By PHIL BARBER
THE PRESS DEMOCRAT
Speaking by phone recently, Cardinal Newman’s Taylor Young laughed when asked about another top local swimmer, Analy’s Rebecca Baxley.
“I’m actually at her house right now,” Young said.
Close friends and club teammates — first with Piranha Swimming and, more recently, with Neptune Swimming — even as they became high school opponents, Young and Baxley must now begin to prepare for a separation. Baxley will swim for the University of Texas in Austin next fall, while Young will be closer to home at UC Berkeley — two prestigious swim programs, two vibrant cultural centers, 1,750 miles apart.
“We’ve been best friends for a long time,” Baxley said. “It’s cool both of us committed to great schools, and we’ll compete against each other next year.”
The Cal women are currently ranked No. 2 in the nation. The Texas women are No. 5.
For Baxley, it was the feeling she got from her prospective Texas teammates that swung her decision. She must have been really impressed with Austin. She chose UT over two other schools despite waiting out a bomb threat during her visit to campus.
“Everyone talks about that feeling when you know it’s the place,” Baxley said. “I knew Texas was the inside place. I visited Wisconsin and Florida, and I didn’t know if I’d feel same way. It just reassured me in my decision.”
After narrowing her choices to four schools — Arizona, Auburn and USC were the others — Young made her family happy by selecting Cal, where her meets are a car ride away. But Young was swayed more by Berkeley’s academic reputation than its proximity. She also got plenty of positive feedback from Golden Bears alumna and Montgomery High grad Amanda Sims, who has been working with Neptune Swimming.
Young now joins the most talked-about recruiting class in college swimming. Perhaps a week before Young committed, Missy Franklin announced she would compete for Cal. The Centennial, Colo., native won four gold medals at the London Olympic Games this past summer, including individual medals in the 100- and 200-meter backstroke.
“Just hearing about her and watching her on TV, it’s pretty crazy to think I’ll be swimming and competing with her,” Young said.
“It’s really amazing.”
Young, a breaststroker, will be called upon to help fill the lane left empty by the graduation of Caitlin Leverenz, the reigning NCAA champion in both the 200 breast and the 200 individual medley. Baxley’s specialty is the backstroke.
“As swimmers, it’s fortunate they don’t really excel at the same stroke, so they don’t really compete against each other in something they care a lot about,” Neptunes head coach Dan Greaves said. “So I think it’s nice for them that they can carve out a niche.”
Young and Baxley differ in more than their stroke of choice. According to Greaves, they have very different personalities, too.
“They’re quite opposite, actually,” he said. “Taylor is very quiet.

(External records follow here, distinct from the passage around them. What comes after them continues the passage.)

DFT results

According to HISS+SOC, orthorhombic NbIr in Cmcm, orthorhombic has a D(E) averaged from about 0.2 eV below to about 0.2 eV above EF of 0.491 states/eV per atom and a Fermi velocity averaged over the Fermi surface of 4.451 10⁵ m/s. At the r2SCAN level, trigonal HgCd2SSe2 in P3m1, trigonal shows an enthalpy of formation of -0.60 eV atom⁻¹. At the rVV10 level, Ge2S3Se in Pm shows an enthalpy of formation of -0.23 eV atom⁻¹. At the optB88-vdW level, SnGe2SSeTe in Cm shows a mean atomic volume of 27.5 A^3/atom. According to TASK, SiSn in Pnnm has a computed band gap of 0.77 eV. At the LDA level, monoclinic In2GaAlSb4 in Pm, monoclinic (remark: without LO-TO splitting) shows a highest-frequency Γ mode without LO–TO splitting of 312 cm-1. According to MACE-MPA-0+D3(BJ) (machine-learned potential), rhombohedral CaZn2WO6 in R3, rhombohedral has a mean atomic volume of 12.2 A^3/atom. According to PBEsol, tetragonal BaZn4Ge2Si in P4/mmm, tetragonal has a mass per unit volume of 6.210 g cm⁻³, an average nearest-neighbour interatomic distance of 2.667 Å, an a of 4.451 Å, a unit-cell parameter c of 7.722 Å and an average Zn-site bond length (4 nearest neighbors) of 2.575 Å. At the DD-PBE0 level, orthorhombic Rb2AuBi in Cmcm, orthorhombic shows a computed lowest direct bandgap of 1.409 eV. At the PBEsol level, cubic CoRh2In in Fm-3m, cubic shows a stiffness matrix element C12 of 187.6 GPa, a stiffness matrix element C44 of 86.08 GPa, a largest on-site spin moment of 2.023 Bohr magnetons, a Voigt-Reuss-Hill Poisson ratio ν_VRH of 0.387, a longitudinal wave speed cL in a polycrystal of 4.933 km s⁻¹ and an aggregate shear-wave velocity VS of 2.115 km s⁻¹. According to PBEsol, rhombohedral ordered Ba0.25Ca0.75Ge2 in R32, rhombohedral has an enthalpy of formation of -0.44 eV atom⁻¹. At the r2SCAN+D3(BJ) level, tetragonal Ca4AsSbO in I4mm, tetragonal (under biaxial strain of +1.6% in the (100) plane) shows a mean atomic volume of 24.4 A^3/atom. At the PET-OMat-S (machine-learned potential) level, tetragonal SrAuCuGe2 in I-4m2, tetragonal (under biaxial strain of +1.5% in the (001) plane) shows a strain energy per atom of 2.640 meV per atom and an average in-plane stress (σxx + σyy)/2 (tensile > 0) of 1.295 GPa. At the revTPSS level, cubic La4InAgS8 in F-43m, cubic (remark: doubtful: it includes the strain energy of another functional's geometry) shows an energy of mixing ΔE_mix (reference states: La5AgS8 and In5AgS8, both in space group F-43m) of 21.08 meV per atom. At the HSE06 level, MgScGa in P63/mmc shows a D(E) averaged from about 0.2 eV below to about 0.2 eV above EF of 0.156 states/eV per atom. At the PET-MAD-S 1.6+D3(BJ) (machine-learned potential) level, Rb2HfCl2Br4 in C2/m (remark: without LO-TO splitting) shows a highest-frequency Γ mode without LO–TO splitting of 302 cm-1. At the PBEsol level, rhombohedral V2GaC in R-3m, rhombohedral shows a lowest zone-center optical phonon frequency (negative if imaginary) of 131.2 cm-1, a phonon-induced electrical resistivity parallel to the basal plane at room temperature of 19.91 μΩ cm, a c-axis ρe-ph at room temperature of 20.18 μΩ cm, an electron-phonon coupling constant λ of 0.325 and an electronic MFP λe (T = 300 K) of 6.477 nm. According to PET-MAD-S 1.6 (machine-learned potential), La4S2TeSeH4 in C2/m (+0.8% biaxial strain in the (001) plane) has a strain energy per atom of 1.204 meV per atom and an average in-plane stress (σxx + σyy)/2 (tensile > 0) of 1.163 GPa. At the MACE-MPA-0 (machine-learned potential) level, tetragonal V2W in I4/mmm, tetragonal shows a shear modulus (VRH average) of 66.50 GPa, a Young's modulus (Voigt–Reuss–Hill average) of 182.2 GPa, a stiffness matrix element C11 of 377.4 GPa, a stiffness matrix element C12 of 163.0 GPa, a stiffness matrix element C13 of 168.9 GPa and a stiffness matrix element C33 of 351.4 GPa. At the r2SCAN+D3(BJ) level, orthorhombic CaMgSn2O6 in Imm2, orthorhombic shows a computed lowest direct bandgap of 2.770 eV. At the HSE06 level, orthorhombic Ga3AlPAs3 in Pmm2, orthorhombic ((001) plane strained biaxially by +1.5%, remaining dimensions unchanged) shows a computed band gap of 1.71 eV. At the HSE06 level, monoclinic BaSrAg2Se3 in Cm, monoclinic shows a mean atomic volume of 27.4 A^3/atom. According to SevenNet-l3i5 (machine-learned potential), tetragonal YCuGa5 in P4/mmm, tetragonal has a stiffness matrix element C44 of 24.36 GPa, a Voigt-Reuss-Hill Poisson ratio ν_VRH of 0.370, a longitudinal wave speed cL in a polycrystal of 3.988 km s⁻¹, an aggregate shear-wave velocity VS of 1.810 km s⁻¹ and an elastic Debye temperature θD of 230.9 K. At the HSE06+BSE level, orthorhombic H5NI2 in Imm2, orthorhombic shows a binding energy of the lowest zero-momentum exciton of 1.007 eV, an energy of the lowest optically active exciton of 3.721 eV and a refractive index at 589 nm including excitonic effects of 2.080. At the MACE-MPA-0 (machine-learned potential) level, triclinic Sn4Ge2Si3C3 in P1, triclinic shows an enthalpy of formation of 0.57 eV atom⁻¹. At the PBEsol level, triclinic CaBr2Cl2 in P-1, triclinic shows a mean atomic volume of 28.8 A^3/atom. At the r2SCAN level, tetragonal K2OsO2Br4 in I4/mmm, tetragonal shows a computed band gap of 2.01 eV. According to PBEsol on HSE06 bands + spin-orbit coupling, GeSi3 in Pmmn (+1.5% biaxial strain in the (001) plane) (remark: doubtful) has an electron mobility averaged over all directions at room temperature of 2228 cm2/V·s, an average in-plane electron mobility at room temperature (strain plane) of 3098 cm2/V·s, a μn (300 K, normal to strain plane) of 487.4 cm2/V·s, a direction-averaged hole drift mobility at room temperature of 5202 cm2/V·s, a mean μp within the strained plane at room temperature of 4685 cm2/V·s and a hole drift mobility perpendicular to the plane of strain (T = 300 K) of 6236 cm2/V·s. According to r2SCAN+rVV10, Sn2CdO2Cl2 in C2/m (on the lattice of Sn2ZnO2Cl2) (remark: without LO-TO splitting) has a highest-frequency Γ mode without LO–TO splitting of 521 cm-1. According to r2SCAN+rVV10, CdI2-type HfSe2 (+1% uniaxial strain parallel to [0001]) has a strain energy per atom of 0.229 meV per atom and a tension-positive uniaxial stress of 0.320 GPa. According to r2SCAN, orthorhombic GaAlNP in Pmc2_1, orthorhombic has a computed lowest direct bandgap of 0.702 eV. According to rev-vdW-DF2, monoclinic MgGeO3 in P2_1/m, monoclinic has a computed lowest direct bandgap of 3.169 eV. When MgGeO3 (Pbca) is measured, the optical gap is 5.68 eV (polycrystal, 295 K, diffuse reflectance).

First-principles data

CsNa₂SbSe₃S in #8 was studied in PET-OMat-S (machine-learned potential), where its transverse speed of sound in a polycrystal equals 1.483 km/s and its elastic Debye temperature equals 152.0 K.
Al4P3As in Pmm2 was studied in hybrid DFT (HSE06), where its transverse speed of sound in a polycrystal equals 4.279 km/s and its elastic Debye temperature equals 512.9 K.
Within hybrid DFT (HSE06), Ir₄In₄AlB in #12 is found to have a transverse speed of sound in a polycrystal of 2.338 km/s and an elastic Debye temperature of 304.8 K.
ordered W₀.₅Mo₀.₅Ru in #47 was studied in optPBE-vdW, where its transverse speed of sound in a polycrystal equals 3.002 km/s and its elastic Debye temperature equals 405.4 K.
Within PET-OMAD-S (machine-learned potential), TaV3Pt4 in I4/mmm is found to have a transverse speed of sound in a polycrystal of 3.056 km/s and an elastic Debye temperature of 416.0 K.
Within DFT-PBEsol, FeMnO3 in R-3 is found to have a transverse speed of sound in a polycrystal of 3.603 km/s and an elastic Debye temperature of 570.2 K.
Na₃Ag₃SbAs in #160 was studied in PET-OMat-S+D3(BJ) (machine-learned potential), where its transverse speed of sound in a polycrystal equals 1.493 km/s and its elastic Debye temperature equals 174.7 K.
Within MACE-MPA-0 (machine-learned potential), Zr3Mn3Co3Si2Ge in Imm2 is found to have a transverse speed of sound in a polycrystal of 2.986 km/s and an elastic Debye temperature of 415.1 K.
Within DFT-PBEsol, CsRb₃AuBr₃ in #38 is found to have a transverse speed of sound in a polycrystal of 1.221 km/s and an elastic Debye temperature of 117.0 K.
KCaYF₆ in #174 was studied in HISS, where its transverse speed of sound in a polycrystal equals 3.180 km/s and its elastic Debye temperature equals 446.3 K.
Cd₃SeSTe in #20 was studied in DFT (LDA), where its transverse speed of sound in a polycrystal equals 1.697 km/s and its elastic Debye temperature equals 186.8 K.
Within PET-OMat-S+D3(BJ) (machine-learned potential), Mg3Zn3S2Te4 in P1 is found to have a transverse speed of sound in a polycrystal of 2.047 km/s and an elastic Debye temperature of 228.0 K.
Within hybrid DFT (HSE06), Sr₂AgMg in #38 is found to have a transverse speed of sound in a polycrystal of 1.662 km/s and an elastic Debye temperature of 166.8 K.
ordered MgTe₀.₂₅S₀.₇₅ in #8 was studied in DFT-PBEsol, where its transverse speed of sound in a polycrystal equals 2.372 km/s and its elastic Debye temperature equals 272.3 K.
Cd₂SnPbSb₄ in #82 was studied in MACE-MPA-0 (machine-learned potential), where its transverse speed of sound in a polycrystal equals 1.337 km/s and its elastic Debye temperature equals 135.4 K.
Within PET-OMAD-S (machine-learned potential), Ta₄NbW in #38 is found to have a transverse speed of sound in a polycrystal of 1.498 km/s and an elastic Debye temperature of 195.5 K.
Within CAM-B3LYP, ordered Mg₀.₂₅Cd₀.₂₅Zn₀.₅Se₀.₂₅S₀.₇₅ in #8 is found to have a transverse speed of sound in a polycrystal of 2.633 km/s and an elastic Debye temperature of 309.5 K.
Within DFT-PBEsol, ordered Zr₀.₅Ti₂.₅Sn in #139 is found to have a transverse speed of sound in a polycrystal of 2.535 km/s and an elastic Debye temperature of 323.2 K.
Ca₆CuAu₂Bi₃ in #71 was studied in PET-OMat-S (machine-learned potential), where its transverse speed of sound in a polycrystal equals 1.783 km/s and its elastic Debye temperature equals 195.3 K.
Within DFT-PBEsol, Hf₃SnS₈ in #3 is found to have a transverse speed of sound in a polycrystal of 2.541 km/s and an elastic Debye temperature of 303.4 K.
Within DFT-PBEsol, YTi₂AlC in #123 is found to have a transverse speed of sound in a polycrystal of 4.448 km/s and an elastic Debye temperature of 571.7 K.
Sn₂Ge₅C in #35 was studied in PET-MAD-S 1.6 (machine-learned potential), where its transverse speed of sound in a polycrystal equals 2.626 km/s and its elastic Debye temperature equals 309.0 K.
Within PET-OMAD-S (machine-learned potential), KNa₂Au₃C₆ in #12 is found to have a transverse speed of sound in a polycrystal of 2.033 km/s and an elastic Debye temperature of 249.3 K.
Within DFT-PBEsol, Cd₅PbSe₆ in #12 is found to have a transverse speed of sound in a polycrystal of 2.020 km/s and an elastic Debye temperature of 235.7 K.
| Formula | Space group | Case | Theory | Remark | Result | experimental value |
|---|---|---|---|---|---|---|
| MnRuPtGa | R3m | - | GGA-PBEsol | - | energy of formation -0.33 eV per atom | - |
| K2MoBr5I | I4mm | - | PBEsol+DMFT | - | largest lasting moment of a d shell in the paramagnet 1.928 μB; largest instantaneous moment of a d shell 2.370 μB; mass enhancement of the quasiparticles 3.318 | - |
| triclinic C5H4P2O3Se2 | P-1 | pressurized to 2 GPa | r2SCAN+D3(BJ) | - | hole mass (harmonic mean over directions) 1.611 m_e | - |
| YGa2 | P6/mmm | - | HSE06 | - | volume 21.0 Å³ per atom | volume 21.05 Å³/atom (diffraction) |
| orthorhombic niobium boride Nb5B6 | Cmmm | biaxially strained by +1% in the (001) plane, cell otherwise fixed | r²SCAN | - | calculated band gap 0.00 eV | - |
| 3R-CaSi2 | R-3m | - | GGA-PBEsol | - | density of states within about 0.2 eV of the Fermi level 0.286 states/eV per atom; mean Fermi velocity 4.051 10⁵ m/s; shear modulus (Hill average) 48.02 GPa; Young's modulus (Hill average) 115.7 GPa; elastic constant C11 134.2 GPa; elastic constant C12 41.00 GPa | - |
| TiPt2S5Se | P3m1 | +1% biaxial strain in the (0001) plane | HSE06+D3(BJ) | - | calculated band gap 0.66 eV | - |
| triclinic C2H14F4O5SeZr | P-1 | - | HSE06+D3(BJ) | doubtful | mean electron mass 5.05 electron masses | - |
| orthorhombic FeGaIn intermetallic | Pmmm | (001)-layered antiferromagnetic order | r²SCAN | - | calculated band gap 0.00 eV | - |
| Pd5Cu4Ge2Sb | P3m1 | - | PET-OMat-S (machine-learned potential) | - | lowest optical phonon at the zone centre (negative if imaginary) 33.82 cm⁻¹ | - |
| orthorhombic Hf2B3C | Imm2 | - | PET-OMat-S (machine-learned potential) | - | volume 9.6 Å³ per atom | - |
| tetragonal U2NBiSe2 | P-4m2 | - | SOGGA | doubtful: it includes the strain energy of another functional's geometry | energy of formation -0.26 eV per atom | - |
| orthorhombic titanium diselenide | Pnma | - | rev-vdW-DF2 | - | energy of formation -1.09 eV per atom | - |
| TiMnFe2Ir2Al2 | P-4m2 | - | mBEEF | - | net moment 0.89 μB per atom | - |
| tetragonal SrLaO2Br | I4mm | - | SevenNet-l3i5+D3(BJ) (machine-learned potential) | - | volume 22.4 Å³ per atom | - |
| AuAgCl6 | P312 | +0.75% biaxial strain in the (0001) plane | HSE06 | - | calculated band gap 1.24 eV | - |
| Cr3Re4 | I4/mmm | - | r²SCAN | - | lattice constant a 2.962 Å; lattice constant c 21.23 Å; density 16.06 g/cm³; mean distance to the nearest neighbour 2.538 Å; shortest distance from Re to its first shell of neighbours 2.558 Å; longest distance from Re to its first shell of neighbours 3.188 Å | - |
| LaAlCl6 | C2 | on the lattice of YAlCl6 | PBEsol0 | - | calculated smallest direct gap 6.556 eV | - |
| triclinic tetrathiafulvalene (C6H4S4) | - | pressurized to 0.5 GPa | CHGNet 0.3.0+D3(BJ) (machine-learned potential) | - | lowest optical phonon at the zone centre (negative if imaginary) -38.36 cm⁻¹ | - |
| CoNi3 | I4/mmm | - | RPA@PBEsol | doubtful: it includes the strain energy of another functional's geometry | energy of formation -0.01 eV per atom | - |
| rhombohedral chromium zinc oxide CrZnO2 | R-3m | in the MoZnO2 lattice | r²SCAN | - | net moment 0.60 μB per atom | - |
| Sc4AsSb2Bi | P2/m | - | r²SCAN | doubtful: it includes the strain energy of another functional's geometry | energy of formation -1.14 eV per atom | - |
| trigonal WTiCo8Al2 intermetallic | P3m1 | - | PET-OMat-S (machine-learned potential) | - | elastic constant C44 54.50 GPa; Poisson's ratio (Hill average) 0.317; longitudinal speed of sound in a polycrystal 5.612 km/s; transverse speed of sound in a polycrystal 2.903 km/s; elastic Debye temperature 422.3 K | - |
| Sr2LiCuP2 | Pmm2 | - | r²SCAN | doubtful: the gap is so narrow that the bands may be crossed or inverted | calculated smallest direct gap 0.140 eV | - |
| CuScSeTe | R3m | - | PET-OMat-S (machine-learned potential) | - | volume 27.4 Å³ per atom | - |
| L12 Pt3V | - | pressurized to 3 GPa | r²SCAN | doubtful | mean Fermi velocity 2.966 10⁵ m/s | - |
| monoclinic Al2In3PSb4 | C2 | (001) plane strained biaxially by +3% | SCAN | doubtful: the gap is so narrow that the bands may be inverted | hole mass (harmonic mean over directions) 0.054 m_e | - |
| monoclinic Ag2In5 intermetallic | C2/m | in the Cu2In5 lattice | HSE06 | - | calculated band gap 0.00 eV | - |
| tetragonal Zr8C4O | P-4m2 | biaxially strained by +1.5% in the (001) plane, cell otherwise fixed | SevenNet-0 (machine-learned potential) | - | energy relative to the unstrained cell 9.323 meV/atom; mean in-plane stress, positive in tension 6.017 GPa | - |
| tetragonal BiSeO | I4/mmm | - | GGA-PBEsol | - | lowest optical phonon at the zone centre (negative if imaginary) 52.63 cm⁻¹ | - |
| trigonal Hg2Zn2SeTe3 | P3m1 | in the Cd2Hg2SeTe3 lattice | HSE06 | - | calculated smallest direct gap 0.247 eV | - |
| orthorhombic HfRh5 intermetallic | Cmmm | - | HSEsol | - | density of states within about 0.2 eV of the Fermi level 0.723 states/eV per atom | - |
Computed values

When monoclinic Mg3Cu2Ga4 (No. 12) is calculated with r²SCAN, the Cu–Ga nearest-neighbor distance is 2.42 Å and the Mg–Cu nearest-neighbor distance is 2.81 Å.
We ran r²SCAN on Mg4GaSn3 (P4/mmm) and found that its Mg–Ga nearest-neighbor distance is 2.92 Å and its Mg–Sn nearest-neighbor distance is 3.17 Å.
When rhombohedral LaMg2Zn2In2 (No. 166) is calculated with r²SCAN, the Zn–In nearest-neighbor distance is 2.69 Å, the Mg–In nearest-neighbor distance is 3.01 Å and the La–Zn nearest-neighbor distance is 3.28 Å.
When orthorhombic BaRuN3 (No. 63) is calculated with r²SCAN, the nearest-neighbour spacing d(N–N) is 1.24 Å, the Ru–N nearest-neighbor distance is 1.86 Å and the Ba–N nearest-neighbor distance is 2.82 Å.
We ran r²SCAN+rVV10 on monoclinic C2H6KNO4S2 (No. 14) and found that its C–H nearest-neighbor distance is 1.09 Å, its O–S nearest-neighbor distance is 1.46 Å, its N–S nearest-neighbor distance is 1.58 Å and its K–O nearest-neighbor distance is 2.72 Å.
We ran r²SCAN+rVV10 on monoclinic C9H14ClNO6 (No. 15) and found that its H–O nearest-neighbor distance is 0.98 Å, its H–N nearest-neighbor distance is 1.04 Å, its C–H nearest-neighbor distance is 1.08 Å, its C–O nearest-neighbor distance is 1.23 Å, its C–N nearest-neighbor distance is 1.35 Å and its nearest-neighbour spacing d(C–C) is 1.39 Å.
When monoclinic C3H3O3N3 (No. 15) is calculated with r²SCAN+rVV10, the H–N nearest-neighbor distance is 1.02 Å and the C–O nearest-neighbor distance is 1.22 Å.
When monoclinic Co2Ni2Ir5 (No. 12) is calculated with r²SCAN, the nearest-neighbour spacing d(Co–Co) is 2.47 Å, the Ni–Ir nearest-neighbor distance is 2.57 Å and the Co–Ir nearest-neighbor distance is 2.61 Å.
We ran r²SCAN+U+rVV10 on MnGe3I8 (R-3m) and found that its Mn–I nearest-neighbor distance is 2.93 Å and its Ge–I nearest-neighbor distance is 2.99 Å.
When triclinic MnPt3Ge (No. 2) is calculated with r²SCAN, the Pt–Ge nearest-neighbor distance is 2.50 Å and the Mn–Pt nearest-neighbor distance is 2.71 Å.
When orthorhombic Mg5Ga3 (No. 69) is calculated with r²SCAN, the Mg–Ga nearest-neighbor distance is 2.93 Å.
When monoclinic Ra2PoO5 (No. 15) is calculated with r²SCAN, the Po–O nearest-neighbor distance is 2.01 Å and the Ra–O nearest-neighbor distance is 2.70 Å.
We ran r²SCAN on tetragonal Y5Cu2Al (No. 140) and found that its nearest-neighbour spacing d(Cu–Cu) is 2.74 Å, its Y–Cu nearest-neighbor distance is 2.92 Å and its Y–Al nearest-neighbor distance is 3.25 Å.
When tetragonal La2Ni4AgSi3 (No. 115) is calculated with r²SCAN, the Ni–Si nearest-neighbor distance is 2.32 Å, the Ni–Ag nearest-neighbor distance is 2.49 Å and the La–Ni nearest-neighbor distance is 3.14 Å.
When YbRhIn5 (P4/mmm) is calculated with r²SCAN, the Rh–In nearest-neighbor distance is 2.75 Å, the nearest-neighbour spacing d(In–In) is 2.98 Å and the Yb–In nearest-neighbor distance is 3.22 Å.
We ran r²SCAN on cubic HfRh3B (No. 221) and found that its Rh–B nearest-neighbor distance is 2.05 Å and its Hf–Rh nearest-neighbor distance is 2.90 Å.
We ran r²SCAN+rVV10 on monoclinic CeSnBr6 (No. 12) and found that its Ce–Br nearest-neighbor distance is 2.77 Å and its Sn–Br nearest-neighbor distance is 2.91 Å.
We ran r²SCAN+rVV10 on rhombohedral Tl4SrBr6 (No. 167) and found that its Sr–Br nearest-neighbor distance is 2.99 Å and its Tl–Br nearest-neighbor distance is 3.30 Å.
When triclinic RbAg2ICl6 (No. 1) is calculated with r²SCAN+rVV10, the I–Cl nearest-neighbor distance is 2.45 Å, the Ag–Cl nearest-neighbor distance is 2.48 Å and the Rb–Cl nearest-neighbor distance is 3.20 Å.
When tetragonal ZrRh4Sn3 (No. 139) is calculated with r²SCAN, the Rh–Sn nearest-neighbor distance is 2.80 Å and the Zr–Rh nearest-neighbor distance is 2.81 Å.
We ran r²SCAN+rVV10 on monoclinic BiN2F3 (No. 11) and found that its nearest-neighbour spacing d(N–N) is 1.09 Å and its Bi–F nearest-neighbor distance is 2.13 Å.
When monoclinic Ba5Ag (No. 12) is calculated with r²SCAN, the Ba–Ag nearest-neighbor distance is 3.39 Å and the nearest-neighbour spacing d(Ba–Ba) is 4.05 Å.
We ran r²SCAN on orthorhombic Y4CoPt3 (No. 25) and found that its Co–Pt nearest-neighbor distance is 2.63 Å, its nearest-neighbour spacing d(Pt–Pt) is 2.85 Å and its Y–Pt nearest-neighbor distance is 2.90 Å.
We ran r²SCAN+rVV10 on monoclinic C10H7ClN2O2 (No. 4) and found that its H–N nearest-neighbor distance is 1.02 Å, its C–H nearest-neighbor distance is 1.08 Å, its C–O nearest-neighbor distance is 1.22 Å, its C–N nearest-neighbor distance is 1.33 Å, its nearest-neighbour spacing d(C–C) is 1.38 Å and its C–Cl nearest-neighbor distance is 1.74 Å.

She kind of keeps to herself a lot. Rebecaa — how would I say this? She’s just a socialite. She just likes to be around people and joke around a lot. Taylor has a very good sense of humor, too.
But she’s really dry-witted. She’s a little more one-on-one, whereas I think Rebecca really enjoys the group.”
Though both are excited about their looming college careers, they still have six months of high school left, and one more prep swim season in the spring. Both made their marks in their respective leagues — Young in the North Bay League, Baxley in the Sonoma County League — and then at the North Coast Section championship meet last year. Young was second in the 100 breast and fourth in the 200 IM at the 2012 NCS meet; Baxley was fifth in the 100 freestyle and sixth in the 100 back.
The two friends both qualified for the 2012 Olympic trials in Omaha, Neb., where Young finished 43rd in the 100 breast and Baxley was 93rd in the 100 back (an event won by Franklin). It’s a little different this year, without the pressure of gearing up for the Olympic trials, or of choosing a university.
“Honestly, if you’re talking about the high school season, I’m mainly looking to have fun in my last season, and to make sure the whole team enjoys it,” Baxley said. “I’d like to have more variety. I know in college you focus on a few events. I’d like to work on the 200 backstroke. Last year, with the Olympic trials, I was really focusing on the 100.”
Greaves has coached most of Sonoma County’s best high school swimmers over the past eight years. Sending them off to college never loses its luster, though he admitted to holding a special place in the pool for Baxley and Young.
“I think these two make me even more proud,” Greaves said. “If you were to ask them a few years ago if they’d be able to swim at these programs, they’d probably have given you a reply like, ‘Stop. That’s a joke.’ I think they put in a lot of hard work to get there, and that’s really exciting. It makes us all proud.”